The Story
Why it exists.
The beginning
Serge Lutens has spent decades building a house that refuses easy classification, operating under Shiseido since 2000 with Christopher Sheldrake as his primary collaborator since 1992. Their work favors abstraction over literalism, a philosophy that reaches its logical extreme in De Profundis, Latin for 'from the depths'. The fragrance takes its name from a state rather than an ingredient, an emotional plunge rather than a botanical inventory.

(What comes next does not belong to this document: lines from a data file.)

Calculated properties

r2SCAN predicts that GaNbScC in P-6m2 has a crystal density of 5.90 g/cm³, a decomposition energy (negative if stable) of 39 meV atom⁻¹, a cohesive energy of the solid of 5.90 eV atom⁻¹ and an electronic DOS g(E_F) of 0.32 per eV per atom.
r2SCAN gives Hf3MgN in Cmcm a crystal density of 10.73 g/cm³, a decomposition energy (negative if stable) of 99 meV atom⁻¹, a cohesive energy of the solid of 5.86 eV atom⁻¹ and an electronic DOS g(E_F) of 0.52 per eV per atom.
r2SCAN predicts that half-Heusler PtTiGe has a crystal density of 9.96 g/cm³, a decomposition energy (negative if stable) of -232 meV atom⁻¹ and a cohesive energy of the solid of 5.72 eV atom⁻¹.
r²SCAN+U gives Ba2Co(SO3)3 in P-1 a crystal density of 4.03 g/cm³ and a decomposition energy (negative if stable) of 186 meV atom⁻¹.
r²SCAN-L predicts that Ti4CN3 in I4/mmm has a crystal density of 5.28 g/cm³ and an electronic DOS g(E_F) of 0.33 per eV per atom.
r2SCAN gives CaGaO4B in Ccc2 a crystal density of 3.26 g/cm³, a decomposition energy (negative if stable) of 10 meV atom⁻¹ and a cohesive energy of the solid of 5.92 eV atom⁻¹.
r²SCAN+rVV10 gives Cd3BeTe4 in P-43m a crystal density of 5.71 g/cm³, a decomposition energy (negative if stable) of 30 meV atom⁻¹ and a cohesive energy of the solid of 2.71 eV atom⁻¹.
r2SCAN predicts that Co5MoTi6 in Immm has a crystal density of 6.86 g/cm³, a decomposition energy (negative if stable) of 11 meV atom⁻¹, a cohesive energy of the solid of 5.11 eV atom⁻¹ and an electronic DOS g(E_F) of 0.50 per eV per atom.
r2SCAN gives Ru2TaGe in I4/mmm a crystal density of 12.86 g/cm³, a decomposition energy (negative if stable) of 78 meV atom⁻¹, a cohesive energy of the solid of 6.44 eV atom⁻¹ and an electronic DOS g(E_F) of 0.43 per eV per atom.
r²SCAN+rVV10 predicts that InSbSe4 in P2/m has a crystal density of 5.88 g/cm³, a decomposition energy (negative if stable) of 67 meV atom⁻¹ and a cohesive energy of the solid of 3.05 eV atom⁻¹.
r2SCAN predicts that Bi2Ba2CsO7 in I4mm has a crystal density of 7.36 g/cm³, a decomposition energy (negative if stable) of 8 meV atom⁻¹, a cohesive energy of the solid of 4.30 eV atom⁻¹ and an electronic DOS g(E_F) of 0.10 per eV per atom.
r2SCAN predicts that Pd4Mg8Ca in I4/mmm has a crystal density of 4.39 g/cm³, a decomposition energy (negative if stable) of 29 meV atom⁻¹, a cohesive energy of the solid of 2.96 eV atom⁻¹ and an electronic DOS g(E_F) of 0.39 per eV per atom.
r2SCAN gives SnLiK in Cmcm a crystal density of 2.42 g/cm³, a decomposition energy (negative if stable) of 111 meV atom⁻¹, a cohesive energy of the solid of 2.14 eV atom⁻¹ and an electronic DOS g(E_F) of 0.30 per eV per atom.
r2SCAN predicts that BiAlCdTe in R3m has a crystal density of 5.90 g/cm³, a decomposition energy (negative if stable) of 2 meV atom⁻¹ and a cohesive energy of the solid of 2.59 eV atom⁻¹.
r²SCAN+rVV10 gives ZnBaSbH in P4/nmm a crystal density of 5.80 g/cm³, a decomposition energy (negative if stable) of 130 meV atom⁻¹, a cohesive energy of the solid of 2.96 eV atom⁻¹ and an electronic DOS g(E_F) of 0.10 per eV per atom.
r²SCAN+rVV10 gives NiSbAs in Pmn2_1 a crystal density of 7.69 g/cm³, a decomposition energy (negative if stable) of 10 meV atom⁻¹, a cohesive energy of the solid of 3.83 eV atom⁻¹ and an electronic DOS g(E_F) of 0.42 per eV per atom.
Calculated properties

According to r2SCAN+rVV10, Al4SiC4 [Pnma] has a volume of 11.1 Å³/atom. As measured, Al4SiC4 (P63mc) has a volume of 11.20 Å³/atom (298 K, diffraction).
Calculated properties

Crystal, Space group, System, Functional, E_vac − E_VBM [eV]
Al6 As2 P3 Sb1(1 0 0), "C2, No. 5", 12.0-Å-thick slab, PBEsol, 5.29
CdI2-type tin diselenide, -, "freestanding sheet, layer count 5", PBE+D3(BJ), 5.81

Sheldrake chose chrysanthemum as his anchor point because the flower carries its own discomfort. It is autumn, it is tribute, it is absence made visible. The green notes pair with it to prevent prettiness, forcing the floral to remain accountable to something raw. Earthy notes complete this logic by anchoring the vaporous floral in actual ground. Incense and plum tree operate as counterpoints, the former pulling toward the spiritual and ritualistic, the latter insisting on fruit and mortality. The combination is not accidental. It is a specific argument about what beauty can be when it refuses consolation.
The evolution
The journey begins unexpectedly, with no ceremonial top note to ease the transition. Chrysanthemum introduces itself with austere directness, joined immediately by green notes that suggest something cut rather than grown. Violet arrives to soften, pulling the composition toward powder without surrendering its integrity. Earthy notes ground everything, insisting on proximity to soil and season. Incense accumulates slowly in the background, not as projection but as implication. Plum tree injects a moment of tangy brightness before retreating. The arc does not resolve cleanly. It simply exhausts itself.
Cultural impact
De Profundis occupies a particular space in the Serge Lutens catalogue, offering a quieter, more unsettling character. The chrysanthemum note remains unusual enough that wearers often describe it as the most singular floral they have encountered. In the opening the scent unfolds with a crisp, slightly bitter green quality that feels almost dewy, before the floral heart emerges, revealing a powdery‑mossy undertone that leans toward incense‑laden warmth.